The "Founding Mother"


   Sue Grafton has called Marcia Muller the "founding mother of the contemporary female hard-boiled private eye." She began writing about a female PI in the mold of Sam Spade or Philip Marlowe in 1977 -- five years before Grafton's Kinsey Millhone and Sue Paretsky's V.I. Warshawsli joined what was to be a major trend in mystery novels in the late 20th Century.

   Marcia Muller was born in Detroit, Michigan in 1944. She earned a bachelor's degree in English and a master's degree in journalism from the University of Michigan. Upon graduation, she moved to San Francisco to work for Sunset magazine. Later she was a freelance journalist, writing feature articles for a number of publications, before taking up mystery writing. She is the wife and sometime coauthor of mystery writer Bill Pronzini.

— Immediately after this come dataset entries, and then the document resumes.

Relaxed surfaces of GaZn3Mg12Se16 (R3m)

Miller indices refer to the conventional cell with roughly a = 16.6 Å, c = 20.3 Å. A slab's termination, or an adsorbate's site, needn't be the most stable one. Unless it was free, the lattice is the bulk crystal's, which may come from another functional.

A (01-12) slab (4 Ga, 48 Mg, 64 Se and 12 Zn atoms), relaxed in r2SCAN with the first 64 atoms held:
128
Lattice="11.7871 0 0 0 16.6659 0 0 0 30.3346" pbc="T T F"
Mg 2.909 2 11.399
Mg 8.834 2.085 11.391
Se 1.474 4.16 11.374
Se 7.314 4.168 11.356
Mg 8.868 6.192 11.448
Mg 2.923 6.26 11.374
Mg 2.923 10.406 11.374
Mg 8.868 10.473 11.448
Se 1.474 12.506 11.374
Se 7.314 12.498 11.356
Mg 8.834 14.581 11.391
Mg 2.909 14.666 11.399
Se 1.425 0 11.498
Se 7.319 0 11.467
Se 1.427 8.333 11.487
Se 7.312 8.333 11.507
Zn 5.853 0 13.502
Se 4.454 2.053 13.482
Se 10.28 2.182 13.46
Mg 5.939 4.127 13.508
Mg 0.025 4.192 13.498
Se 4.491 6.338 13.501
Se 10.363 6.324 13.514
Zn 0.013 8.333 13.512
Ga 5.9 8.333 13.504
Se 4.491 10.328 13.501
Se 10.363 10.342 13.514
Mg 0.025 12.474 13.498
Mg 5.939 12.539 13.508
Se 10.28 14.484 13.46
Se 4.454 14.613 13.482
Ga 10.849 0 14.838
Se 7.268 0 15.536
Se 1.439 8.333 15.524
Se 7.311 8.333 15.496
Se 1.579 0 15.644
Mg 2.973 2.106 15.584
Mg 8.852 2.059 15.601
Mg 8.87 6.2 15.582
Mg 2.932 6.266 15.631
Mg 2.932 10.4 15.631
Mg 8.87 10.466 15.582
Mg 2.973 14.559 15.584
Mg 8.852 14.607 15.601
Se 1.444 4.181 15.651
Se 7.324 4.162 15.659
Se 1.444 12.485 15.651
Se 7.324 12.504 15.659
Mg 5.836 0 17.643
Mg 11.764 0 17.662
Se 4.469 2.156 17.683
Se 10.354 2.182 17.719
Zn 0.004 4.2 17.705
Zn 5.891 4.175 17.671
Se 4.468 6.19 17.668
Se 10.354 6.226 17.657
Mg 0.077 8.333 17.735
Mg 5.855 8.333 17.699
Se 10.354 10.44 17.657
Se 4.468 10.476 17.668
Zn 0.004 12.466 17.705
Zn 5.891 12.491 17.671
Se 4.469 14.51 17.683
Se 10.354 14.484 17.719
Se 1.372 0 7.093
Se 7.298 0 7.13
Se 1.247 4.157 7.186
Se 7.162 4.164 7.161
Se 1.396 8.333 7.154
Se 7.339 8.333 7.193
Se 1.247 12.508 7.186
Se 7.162 12.502 7.161
Mg 2.564 2.09 7.682
Mg 8.49 2.108 7.663
Mg 2.562 6.204 7.673
Mg 8.489 6.191 7.699
Mg 2.562 10.462 7.673
Mg 8.489 10.475 7.699
Mg 2.564 14.576 7.682
Mg 8.49 14.558 7.663
Mg 0.106 0 9.335
Mg 5.908 0 9.268
Se 4.477 2.149 9.335
Se 10.377 2.131 9.335
Zn 0.045 4.14 9.304
Zn 5.927 4.145 9.258
Se 4.473 6.189 9.336
Mg 0.01 8.333 9.285
Mg 5.873 8.333 9.251
Se 4.473 10.477 9.336
Zn 0.045 12.526 9.304
Zn 5.927 12.521 9.258
Se 4.477 14.517 9.335
Se 10.377 14.534 9.335
Se 10.374 6.186 9.378
Se 10.374 10.48 9.378
Se 7.402 4.2 19.622
Se 7.402 12.466 19.622
Mg 2.904 2.095 19.739
Se 1.472 4.192 19.723
Se 7.359 8.333 19.747
Se 1.472 12.473 19.723
Mg 2.904 14.571 19.739
Se 1.441 0 19.818
Se 7.381 0 19.765
Mg 2.961 6.321 19.828
Se 1.457 8.333 19.821
Mg 2.961 10.345 19.828
Mg 8.926 2.17 19.862
Mg 8.957 6.3 19.874
Mg 8.957 10.366 19.874
Mg 8.926 14.496 19.862
Ga 5.529 0 21.233
Zn 5.516 8.333 21.321
Zn 11.35 0 21.35
Mg 5.648 4.241 21.377
Mg 5.648 12.425 21.377
Mg 11.404 4.196 21.479
Mg 11.404 12.47 21.479
Se 4.466 1.974 21.891
Se 4.466 14.692 21.891
Se 10.268 2.002 21.999
Se 10.199 6.25 22.023
Se 4.404 6.311 21.96
Se 4.404 10.355 21.96
Se 10.199 10.416 22.023
Se 10.268 14.664 21.999
Ga 0.148 8.333 22.473

A (01-12) slab (4 Ga, 48 Mg, 64 Se and 12 Zn atoms), relaxed in r2SCAN with the first 64 atoms held:
128
Lattice="11.7871 0 0 0 16.6659 0 0 0 29.0089" pbc="T T F"
Se 4.454 2.053 11.335
Se 10.28 2.182 11.314
Se 10.28 14.484 11.314
Se 4.454 14.613 11.335
Zn 5.853 0 11.356
Mg 5.939 4.127 11.361
Mg 0.025 4.192 11.352
Se 4.491 6.338 11.354
Se 10.363 6.324 11.367
Zn 0.013 8.333 11.365
Ga 5.9 8.333 11.357
Se 4.491 10.328 11.354
Se 10.363 10.342 11.367
Mg 0.025 12.474 11.352
Mg 5.939 12.539 11.361
Ga 10.849 0 12.691
Se 7.311 8.333 13.35
Se 7.268 0 13.389
Mg 2.973 2.106 13.438
Mg 8.87 6.2 13.435
Se 1.439 8.333 13.378
Mg 8.87 10.466 13.435
Mg 2.973 14.559 13.438
Se 1.579 0 13.497
Mg 8.852 2.059 13.455
Se 1.444 4.181 13.504
Se 7.324 4.162 13.512
Mg 2.932 6.266 13.484
Mg 2.932 10.4 13.484
Se 1.444 12.485 13.504
Se 7.324 12.504 13.512
Mg 8.852 14.607 13.455
Mg 5.836 0 15.496
Mg 11.764 0 15.515
Se 4.469 2.156 15.537
Zn 5.891 4.175 15.525
Se 4.468 6.19 15.521
Se 10.354 6.226 15.51
Se 10.354 10.44 15.51
Se 4.468 10.476 15.521
Zn 5.891 12.491 15.525
Se 4.469 14.51 15.537
Se 10.354 2.182 15.572
Zn 0.004 4.2 15.558
Mg 0.077 8.333 15.589
Mg 5.855 8.333 15.552
Zn 0.004 12.466 15.558
Se 10.354 14.484 15.572
Se 7.309 4.165 17.546
Se 7.309 12.501 17.546
Mg 2.918 2.073 17.564
Mg 8.863 2.141 17.638
Se 1.469 4.173 17.564
Mg 8.828 6.248 17.581
Mg 2.904 6.333 17.589
Mg 2.904 10.333 17.589
Mg 8.828 10.418 17.581
Se 1.469 12.493 17.564
Mg 8.863 14.525 17.638
Mg 2.918 14.593 17.564
Se 1.422 0 17.676
Se 7.307 0 17.697
Se 1.42 8.333 17.687
Se 7.314 8.333 17.657
Se 4.415 2.159 7.023
Se 4.411 6.192 7.041
Se 4.411 10.473 7.041
Se 4.415 14.507 7.023
Se 10.32 2.122 7.084
Se 10.289 6.183 7.112
Se 10.289 10.482 7.112
Se 10.32 14.544 7.084
Mg 5.559 0 7.605
Mg 5.564 8.333 7.568
Mg 11.463 8.333 7.638
Mg 11.558 0 7.739
Zn 11.379 4.136 7.745
Zn 5.486 4.154 7.675
Zn 5.486 12.512 7.675
Zn 11.379 12.53 7.745
Mg 2.968 2.024 9.145
Mg 2.977 6.248 9.139
Mg 2.977 10.418 9.139
Mg 2.968 14.641 9.145
Mg 8.86 2.088 9.172
Se 7.337 4.18 9.23
Mg 8.905 6.197 9.236
Mg 8.905 10.469 9.236
Se 7.337 12.486 9.23
Mg 8.86 14.578 9.172
Se 1.501 4.174 9.252
Se 1.501 12.492 9.252
Se 1.545 0 9.436
Se 7.358 0 9.372
Se 1.504 8.333 9.371
Se 7.354 8.333 9.4
Se 4.443 6.29 19.639
Se 4.443 10.375 19.639
Ga 5.89 0 19.695
Se 4.488 2.001 19.671
Se 10.371 2.02 19.709
Mg 5.941 4.225 19.75
Mg 11.765 4.228 19.721
Se 10.314 6.31 19.696
Zn 5.868 8.333 19.718
Se 10.314 10.356 19.696
Mg 5.941 12.441 19.75
Mg 11.765 12.438 19.721
Se 10.371 14.645 19.709
Se 4.488 14.665 19.671
Zn 0.037 0 19.758
Mg 2.537 2.053 21.35
Mg 8.468 2.138 21.339
Mg 2.572 6.32 21.331
Mg 2.572 10.346 21.331
Mg 8.468 14.528 21.339
Mg 2.537 14.613 21.35
Mg 8.445 6.344 21.386
Mg 8.445 10.321 21.386
Se 7.123 0 21.745
Ga 10.87 8.333 21.666
Se 1.405 4.179 21.84
Se 6.98 8.333 21.84
Se 1.405 12.487 21.84
Se 1.252 0 21.879
Se 7.238 4.185 21.93
Se 7.238 12.48 21.93
Se 1.554 8.333 22.337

   Muller published her first mystery, Edwin of the Iron Shoes, in 1977. The novel introduced Sharon McCone, investigator for the All Souls Legal Cooperative in San Francisco. Her investigation of the murder of an antique store owner who had been stabbed with a dagger from one of her display cases uncovers a variety of suspects. The only witness cant speak because it is a little-boy mannequin with iron shoes who she names "Edwin of the Iron Shoes." The characterization is excellent and the evocation of an inner city neighborhood is point on. As a whole, the writing is clear and to-the-point in thius well-crafted mystery. Muller tells a good story and carefully wraps up each loose end, revealing the killers identity only at the end.

   The Sharon McCone tales that followed have all been good but, in my estimation, none has equaled this outstanding debut.

   The debut of another series impressed me just as much as had Edwin of the Iron Shoes when I read Point Deception (2002). The story begins with a common enough situation, the car driven by a young woman named Chrystal has broken down forcing her to pull off the road on an isolated stretch of a coastal highway and no one will stop to help her. Among those who pass her by is Deputy Rhoda Swift responding to another call rather than assist the stranded woman. When Chrystal's body is found, washed up along the coast, Deputy Swift is one of many locals who experience guilt feelings about their lack of good Samaritanism.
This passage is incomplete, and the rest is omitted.